# [WHAT THE EXERCISE ASKS]
Nothing other than the lines from the one containing "bandgap energy 9.91" through the last line of the data below should be output, each reproduced exactly.

++++++++++

compound  symmetry  case  method  remark  result  experiment
monoclinic Li2SrI4  C2/m  -  LC-ωPBE  -  calculated bandgap energy 9.91 eV  -
trigonal ZrSn3S7Se  P3m1  -  rVV10  -  bulk elastic modulus 37 GPa  -
Lu2Ge2O7  Fd-3m  on the lattice of Lu2Si2O7  r2SCAN  without LO-TO splitting  highest optical phonon frequency at Γ 897 cm-1  -
CdHgSTe  Pmm2  -  PET-MAD-S 1.6 (machine-learned potential)  -  cell volume per atom 30.2 Å^3/atom  -
monoclinic Li2Al2SSe3  C2  -  r2SCAN+D3(BJ)-ATM  -  calculated Eg (direct) 3.603 eV  -
cubic Zr2MoPt  Fm-3m  -  LDA  -  cell volume per atom 17.3 Å^3/atom  -
zircon-type YVO4  -  -  HSE06  -  calculated bandgap energy 4.45 eV  band gap 3.8 eV (zircon, single crystal, optical absorption and reflectance)
double perovskite Ba2ScNbO6  Fm-3m  -  HSE06  -  lowest zone-center optical phonon frequency (negative if imaginary) 107.5 cm-1  -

++++++++++

# [REPLY]
monoclinic Li2SrI4  C2/m  -  LC-ωPBE  -  calculated bandgap energy 9.91 eV  -
trigonal ZrSn3S7Se  P3m1  -  rVV10  -  bulk elastic modulus 37 GPa  -
Lu2Ge2O7  Fd-3m  on the lattice of Lu2Si2O7  r2SCAN  without LO-TO splitting  highest optical phonon frequency at Γ 897 cm-1  -
CdHgSTe  Pmm2  -  PET-MAD-S 1.6 (machine-learned potential)  -  cell volume per atom 30.2 Å^3/atom  -
monoclinic Li2Al2SSe3  C2  -  r2SCAN+D3(BJ)-ATM  -  calculated Eg (direct) 3.603 eV  -
cubic Zr2MoPt  Fm-3m  -  LDA  -  cell volume per atom 17.3 Å^3/atom  -
zircon-type YVO4  -  -  HSE06  -  calculated bandgap energy 4.45 eV  band gap 3.8 eV (zircon, single crystal, optical absorption and reflectance)
double perovskite Ba2ScNbO6  Fm-3m  -  HSE06  -  lowest zone-center optical phonon frequency (negative if imaginary) 107.5 cm-1  -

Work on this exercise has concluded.